An Industry Gone Wild on HRM Technology Deployment: HR luminary, Naomi Bloom, is on top form as she gives us a breakdown of the evolution of the Human Resources Management (HRM) software market over the past 4 decades, and discusses the influence of how IT and Business Process Outsourcing has given companies access to delivery models and scarce talent to run HR technology platforms. However, she doubts today’s HRM software vendors will achieve the Holy Grail of a true one-to-many model with SaaS, as they cannot create the "embedded intelligence across HRM processes" and has faith in HR BPO as the preferred deployment and payment model. Well worth a read.
The NASSCOM 2008 Diaries: More Fog on the Windshield: AMR Research’s Chief Research Officer, Bruce Richardson, on his experiences and takeaways from the recent NASSCOM event in India.
Renewal Strategies for ITO Relationships: TPI’s thought-provoker Peter Allen is on the money discussing options enterprises have when they enter into renewal discussions with their ITO provider. "Incumbent providers should not be retained on the basis of predecessor agreements. A review of the current market conditions – meaning pricing, contract terms, and scope of services – is essential. We’ve observed that some clients can become complacent and trapped by the perception that the transfer of responsibility and institutional knowledge between IT service providers, or repatriation, becomes costly…..The pricing of the existing contract should be compared to the prevailing market for like services in order to gauge the range of anticipated future pricing" I appreciate Peter’s efforts to discuss some of these options for enterprises today so openly on his blog.
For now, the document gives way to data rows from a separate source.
Predictions of a model fitted to DFT for materials that may not exist (not simulated directly)

With ML-r2SCAN+rVV10 with HSE06 band edges, we obtain for an actinium dihydride (110) [Fm-3m]/potassium hydride (110) [Fm-3m] Schottky contact (remark: this method failed a lab check) a Schottky barrier Φ$_{n}$ of 0.83 eV.
Calculations on Re4Mo2W9N18 (Pmn21) with ML-DFT (r2SCAN) yield an incompressibility of 347 GPa.
Calculations on Sr$_{2}$IrZn$_{3}$Sb$_{4}$ (P-4m2, no. 115) with ML-DFT (r2SCAN) yield an unscreened plasma frequency of 4.41 eV.
Calculations on CaBi2TeWO9 (Pna21) with ML-DFT (r2SCAN) yield an estimated energy gap of 2.90 eV.
Calculations on an YGe$_{3}$(021) [Cmcm]/Li$_{2}$CeN$_{2}$(0001) [P-3m1] Schottky contact with ML-r2SCAN+rVV10 with HSE06 band edges (remark: this method failed a lab check) yield a Schottky barrier Φ$_{n}$ of 1.26 eV.
With ML-DFT (r2SCAN), we obtain for a (103)-oriented surface of Sc$_{2}$TiAuN (P4/mmm, no. 123) a γ$_{surf}$ of 1.98 J m-2.
With ML-DFT (r2SCAN), we obtain for YZn$_{11}$Ge (P222$_{1}$, no. 17) an average linear thermal expansivity at T = 300 K of 19.7 ppm/°C.
Calculations on a pair of Si_Y and Y_Si antisite defects in YV$_{2}$Si$_{20}$ (Fd-3m, no. 227) (charge: 0) with ML-DFT (r2SCAN) yield a formation energy of a pair of neighbouring anti-site defects of 2.86 eV.
With ML-r2SCAN with hybrid band edges, we obtain for a-Si$_{0.8}$Dy$_{0.2}$O$_{1.9}$ in contact with gallium nitride (remark: a learned potential made the glass; this method failed a lab check; 4f levels left out) an electron tunneling barrier of 3.54 eV.
With ML-DFT (r2SCAN), we obtain for amorphous As48La23Ti21W8 oxide (remark: a learned potential made the glass) a low-frequency dielectric constant of 14.6.
With ML-r2SCAN+rVV10, we obtain for a lithium fluoride (100) [Fm-3m]/aluminum(110) [Fm-3m] stack, coincidence cell 3 (remark: this method failed a lab check) an ideal work of separation (W$_{sep}$) of 0.40 J m-2.
Calculations on Al0.6875Ga0.3125N/In0.125Ga0.875N on ZnO(0001) with ML-HSE06 with spin–orbit coupling (remark: this method failed a lab check) yield a CBO (In$_{0.125}$Ga$_{0.875}$N − Al$_{0.6875}$Ga$_{0.3125}$N) of -1.10 eV.
Calculations on Mg6CrFeO9 (Fm-3m) with ML-r2SCAN+U and HSE06 yield a high-frequency dielectric constant ε$_{∞}$ of 3.41.
With ML-r2SCANh, we obtain for Cs3KMg3Al4CdSe12 (Pmm2) a static relative permittivity of 8.5.
With an ML model of the study of adsorption in HSE06 (starting from r2SCAN's structures), we obtain for the (100) surface of Cu2SnSeTe2 (Cmc21) a sulfur adsorption energy calculated with the HSE06 hybrid functional of 0.93 eV.
With ML-r2SCAN with HSE06 band edges, we obtain for copper-site terbium in Cu$_{2}$HgGeS$_{4}$ (Pmn2$_{1}$, no. 31) (remark: further charges may be stable; 4f levels left out) a (0/+) thermodynamic transition level above the valence band edge of 1.11 eV.
With ML-DFT (r2SCAN), we obtain for CeCuAs (P63/mmc) an unscreened plasma frequency of 0.98 eV.
Calculations on oxygen-site phosphorus in Ca$_{2}$Sb$_{2}$O$_{7}$ (Imma, no. 74) with ML-r2SCAN with HSE06 band edges (remark: further charges may be stable) yield a (-/0) thermodynamic transition level above the valence band edge of 2.87 eV.
Calculations on Ta$_{10}$N$_{9}$ (R-3m, no. 166) with ML-DFT (r2SCAN) yield a modulus of rigidity of 197 GPa.
Calculations on germanium-site antimony in HfTi$_{2}$GeO$_{8}$ (I-4m2, no. 119) with ML-hybrid DFT (HSE06) (remark: further charges may be stable) yield a (-/0) thermodynamic transition level above the valence band edge of 4.02 eV.
Calculations on the AgSb$_{0.75}$Ta$_{0.25}$O$_{3}$/PbTi$_{0.75}$Sn$_{0.25}$O$_{3}$ interface, pseudomorphic on SrTiO$_{3}$(001) with an ML model of a dielectric-dependent hybrid with spin–orbit coupling (remark: this method failed a lab check) yield a CBO (PbSn$_{0.25}$Ti$_{0.75}$O$_{3}$ − AgTa$_{0.25}$Sb$_{0.75}$O$_{3}$) of 0.84 eV.
With ML-hybrid DFT (HSE06), we obtain for amorphous silicon-antimony-selenium-sulfur (5 at.% Si, 7 at.% Sb, 64 at.% Se and 24 at.% S) (remark: a learned potential made the glass) an estimated band gap (tail states excluded) of 2.21 eV.
Calculations on Ti$_{2}$VPt$_{9}$ (P4/mmm, no. 123) with ML-DFT (r2SCAN) yield a modulus of rigidity of 116 GPa.
With an ML model of a dielectric-dependent hybrid with spin–orbit coupling, we obtain for the Pb$_{0.5}$Ba$_{0.5}$ZrO$_{3}$/potassium tantalate interface, pseudomorphic on KTa$_{0.25}$Nb$_{0.75}$O$_{3}$(001) (remark: this method failed a lab check) a VBO (Ba$_{0.5}$Pb$_{0.5}$ZrO$_{3}$ − KTaO$_{3}$) of 0.86 eV.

ML estimates for real and hypothetical materials (not first-principles results)

With ML-r2SCAN+rVV10, we obtain for amorphous Sc62Si38 oxynitride with 50% N (remark: a learned potential made the glass) a Young's modulus of 147 GPa.
Calculations on amorphous Ta48Ti38Ge14 oxide with ML-r2SCAN+rVV10 (remark: a learned potential made the glass) yield a Young's modulus of 93 GPa.
Calculations on amorphous ZrO₂-HfO₂-SiO₂ (molar ratio 64:27:9) with ML-r2SCAN+rVV10 (remark: a learned potential made the glass) yield a Young's modulus of 135 GPa.
With ML-r2SCAN+rVV10, we obtain for amorphous Lu₀.₅₁Ta₀.₄₉O₁.₅₇N₀.₂₈ (remark: a learned potential made the glass) a Young's modulus of 118 GPa.
Calculations on amorphous Zn50S20W20Si10 oxide with ML-r2SCAN+rVV10 (remark: a learned potential made the glass) yield a Young's modulus of 52.3 GPa.
With ML-r2SCAN+rVV10, we obtain for amorphous Zr40P32Ta28 oxide (remark: a learned potential made the glass) a Young's modulus of 82 GPa.
With ML-r2SCAN, we obtain for Mo₄₉Al₂₆Ge₁₃Si₁₂ glass (remark: a learned potential made the glass; the modulus is about 15% above a fully relaxed glass's) a Young's modulus of 169 GPa.
With ML-r2SCAN+rVV10, we obtain for amorphous Ta57Ti34Si9 oxide (remark: a learned potential made the glass) a Young's modulus of 94 GPa.
Calculations on amorphous Al₀.₇₃Mg₀.₂₇O₀.₈N₀.₃₈ with ML-r2SCAN+rVV10 (remark: a learned potential made the glass) yield a Young's modulus of 166 GPa.
Calculations on amorphous Nb₀.₆₇Pb₀.₃₃O₁.₅₃N₀.₃₁ with ML-r2SCAN+rVV10 (remark: a learned potential made the glass) yield a Young's modulus of 62 GPa.
With ML-r2SCAN+rVV10, we obtain for amorphous In23Te77 (remark: a learned potential made the glass) a Young's modulus of 22.3 GPa.
With ML-r2SCAN+rVV10, we obtain for amorphous SiO₂–Ta₂O₅–In₂O₃–SnO₂ (45 mol% SiO₂, 16.6 mol% Ta₂O₅, 15.9 mol% In₂O₃, 22.5 mol% SnO₂) (remark: a learned potential made the glass) a Young's modulus of 87 GPa.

My view is that enterprises today need to use renegotiation as a great opportunity to get more value (process and technology) from their provider. More on this to follow…
Mexico Sourcing: That Margarita Never Looked Better: Jason Busch on Mexico’s attractiveness as a manufacturing sourcing location for US businesses. "When it comes to the dollars and sense of importing manufactured parts and goods into the US on a total cost basis, the benefits that Mexico presents more than outweigh the risks." Interesting discussion… builds on what we discussed here.
You’re Not Consultants Anymore: Brian Sommer on why consultants have become "order fulfillment specialists". "People love to call themselves consultants even when all they do is show up at the same outsourcing data center and do the same task every single day. Likewise, you are not a consultant if you routinely install the same software package using the same methodology that is sold through a menu of pricing options from which a customer selects. No, you’re not a consultant."